BIOGRAPHY

Janice Dulieu-Barton is a Professor of Experimental Mechanics in the Bristol Composites Institute at the University of Bristol, where she is the Director of the New CDT in Innovation for Sustainable Composites Engineering  and the Industrial Doctorate Centre in Composites Manufacture. Janice received her PhD in 1993 from Manchester University researching the topic now known as ‘thermoelastic stress analysis’. She has published around 500 papers with 150 in archival journals. Janice’s expertise is in imaging for data rich material characterisations and structural integrity assessments, with a focus on creating new measurement methodologies using Infra-Red (IR) imaging.  She has won numerous grants that have allowed her to develop novel approaches in experimental mechanics, most recently focusing on integration of flexible photonics into composite structures with colleagues at the University of Southampton.

ABSTRACT

Data fusion to reveal subsurface defects during mechanical testing

Full-field Imaging techniques have the potential to revolutionise our approach to engineering design, offering new insight into material and larger system behaviour over a range of length and time scales.
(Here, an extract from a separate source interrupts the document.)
First-principles data

crystal  space group  method  remark  alloy formation enthalpy from the I4/m parent compounds Ba2CaRuSe6 and Ba2CaFeSe6 [meV per atom]
Ba4Ca2FeRuSe12  No. 12  SOGGA  doubtful: it includes the strain energy of another functional's geometry  -4.179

The recent relative reduction in cost of the camera systems and increased processing power to handle images, provides the opportunity for the techniques to be deployed at larger scales and realised industrially. Digital Image Correlation (DIC)is a kinematic optical technique that can deliver surface strains. Thermoelastic Stress Analysis (TSA) is based on thermomechanical couplings that utilises IR imaging to obtain a stress metric from the surface of a component. Our recent work has shown that TSA can be used to deliver stress based information from below the surface and used to identify hidden defects. The key enabler is the ability to fuse DIC and TSA to obtain full-field data respectively from structural components. The fused measurements can be integrated with structural and thermal finite element models. The approach makes it possible to assess composite structures at scales that represent the actual material behaviour and underpins a new approach in assessment that relies less on coupon testing of materials and enables a fully validated framework for virtual testing. The presentation will describe the underlying physics of the IR measurements, alongside a demonstration of the data fusion approach on a structural component.